Because Mission to Mao examines the US intelligence operations with and on the CCP leaders from the interactions between US officials and CCP leaders in Yan’an all the way through the CBI staff and executive branch offices to the White House, this project relied on a long list of archival collections. I owe a huge debt of gratitude to many US archivists. Chinese archives were unfortunately not available to me for this project—to my great regret. To incorporate the Chinese side of the story, I supplemented US records I found with published official CCP documents and memoirs. I hope that someday I can get access to Chinese archival materials about the Dixie Mission. For now, I focused on retelling the American side of the story, with help from a rich collection of records about, and in many cases produced by, the US officials who traveled to Yan’an between 1944 and 1947. These Americans had bold personalities, and the remoteness of the American offices in China meant that they typically communicated in writing, and much of their correspondence has been preserved. Dixie Mission officials saved their own notes, diaries, photographs, and various artifacts from their time in China. One official even saved a sample of the rough toilet paper distributed at Yan’an—a mercifully unused sample—that ended up in his archival collection. The Dixie Mission officials’ careful record keeping and natural affinity for reflection on their circumstances helped bring their stories alive to me.

You ultimately arrive at the argument that it was the inadequacy, or hubris, of US intelligence that shaped the Dixie Mission. Why did you find it important to reject anti-Communism as a sole explanation in favor of an exploration of American ideologies of imperialism?

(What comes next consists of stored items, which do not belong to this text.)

DFT results

At the DD-RSH-CAM level, a Va_O center in cubic zirconium oxysulfide (remark: further charges may be stable) shows a trap level E_t − E_v (+2/+1) of 1.96 eV, a trap depth E_c − E_t (+2/+1) of 1.88 eV, a trap level E_t − E_v (+1/0) of 2.47 eV and a donor ionization energy (+1/0) of 1.37 eV.
At the RPA+ on r2SCAN's orbitals level, interstitial Pt diffusion in ordered zinc blende InGaAs2 (charge state 0) shows an E_m (3D) of 0.63 eV.
At the HSE06 level, a (001)-oriented strontium aluminate surface (P2_1) (outermost layer AlO, subsurface Al, from the bulk band edges) shows an electron affinity of 2.00 eV.
According to r2SCAN with HSE06 band edges, a Sb_Si center in Ir3 Si5 (P2_1/c) (4e (0.45, 0.22, 0.31), under optimal growth conditions for forming this defect) (remark: further charges may be stable) has a formation energy (charge +1, Fermi level at VBM) of 0.49 eV.
At the r2SCAN+rVV10 level, a (0001)-oriented Cd2 Sb2 Sr1 surface (P-3m1) (outermost layer Cd, subsurface Sb) shows an outward displacement of the outermost Cd atoms relative to the slab centre of -0.30 angstrom.
At the r²SCAN level, a self-localized electron in Ag2 Al1 B1 S4 (I-4) (remark: no self-trapped carrier was found) shows an E_trap of 0.00 eV.
According to HSE06, migration of the Mg_Ga–Va_Ga pair in zinc blende gallium(III) phosphide (charge state -4) (remark: The guest and the vacancy have formal charges of one sign, so they may repel, and be kept together only by the definition; In r2SCAN a form with the empty site further from the guest, or the host further rearranged, lies up to 0.3 eV below the lowest compact form; The r2SCAN search in 216 sites also met a path whose top is at only about 1.8 eV; this method missed its lab check) has an E_m (3D) of 2.14 eV.
At the r2SCAN with HSE06 band edges level, a Si_Al center in Al1 Cu1 Se4 Zn2 (I-42m) (growth conditions giving the lowest defect formation energy) (remark: further charges may be stable) shows a formation energy (charge +1, Fermi level at VBM) of -0.44 eV, a formation energy (charge 0, Fermi level at VBM) of 1.62 eV and a formation energy (charge -1, Fermi level at VBM) of 3.63 eV.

From a social and cultural historian’s approach, which focuses the lens of inquiry on individual US officials implementing American strategic goals in China during World War II, the story of the Dixie Mission is a tale of the US government and military getting in its own way as it faced administrative growing pains from the expansion in intelligence functions that the war required. Interagency rivalries, duplication of efforts, and logistical complications were the order of the day when it came to US intelligence operating in remote and unfamiliar terrain like China. US officials in China in the 1940s were anti-Communist, but their feelings about this ideology was only one factor among those influencing their actions in their alliance with the Chinese government. In the records I reviewed for Mission to Mao, the existential stakes of the war against Japan took priority over ideological concerns as Americans pursued intelligence activities that were new to them and often performed in an evolving or ad hoc fashion. Lacking clear norms and facing evolving administrative procedures, individual US officials shaped their actions based on their own perceptions that the United States had an obligation to support a Chinese state that many of them viewed as backward. Using intelligence collected in collaboration with Chinese leaders to win the war against Japan outweighed ideological concerns about China’s domestic political scene through 1945.

How do you see your book shaping the broader field of US intelligence history in China?

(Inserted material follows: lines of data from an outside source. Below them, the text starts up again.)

When CdLi₄P₂ [R3̄m] is calculated with PET-MAD-S 1.6 (machine-learned potential) (remark: without LO-TO splitting), the highest optical phonon frequency at Γ is 415 1/cm.
When AgCu3O2 [Cmce] is calculated with MACE-MPA-0+D3(BJ) (machine-learned potential) (remark: without LO-TO splitting), the highest optical phonon frequency at Γ is 618 1/cm.
When Sb₂STe₂ [R3m] is calculated with PBE+D3(BJ) (remark: without LO-TO splitting), the highest optical phonon frequency at Γ is 210 1/cm.
When ordered InAs₀.₄Sb₀.₆ [I4̄m2] is calculated with GGA-PBE (remark: without LO-TO splitting), the highest optical phonon frequency at Γ is 195 1/cm.
When MoW₂Si₆ [I4/mmm] is calculated with GGA-PBEsol (remark: without LO-TO splitting), the highest optical phonon frequency at Γ is 448 1/cm.
When ZrSnS4 [P2/m] is calculated with PET-OMat-S+D3(BJ) (machine-learned potential) (remark: without LO-TO splitting), the highest optical phonon frequency at Γ is 332 1/cm.
We ran SevenNet-l3i5 (machine-learned potential) on NbTiC [P3m1] (remark: without LO-TO splitting) and found that its highest optical phonon frequency at Γ is 577 1/cm.
We ran SevenNet-l3i5 (machine-learned potential) on Hf₄CN [Cmmm] (remark: without LO-TO splitting) and found that its highest optical phonon frequency at Γ is 424 1/cm.
We ran MACE-MPA-0 (machine-learned potential) on NiPtGeSi [Pmc2₁] (remark: without LO-TO splitting) and found that its highest optical phonon frequency at Γ is 357 1/cm.
We ran SevenNet-0 (machine-learned potential) on In2TeS [Pmn21] (remark: without LO-TO splitting) and found that its highest optical phonon frequency at Γ is 256 1/cm.
When CuCoGe₂ [Pmn2₁] is calculated with GGA-PBEsol (remark: without LO-TO splitting), the highest optical phonon frequency at Γ is 271 1/cm.
We ran PET-OMat-S (machine-learned potential) on Al₅Cu₂Ni₃ [P4/mmm] (remark: without LO-TO splitting) and found that its highest optical phonon frequency at Γ is 352 1/cm.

I hope that Mission to Mao brings the case of the Dixie Mission and its intelligence activities into the broader history of US-China relations in the twentieth century. Similarly, examples of US intelligence actions in China have been peripheral to the broader field of US intelligence history for far too long. With Sino-American relations on the minds of many readers and scholars right now, intelligence history is a largely untapped approach for illuminating how this important bilateral relationship has developed.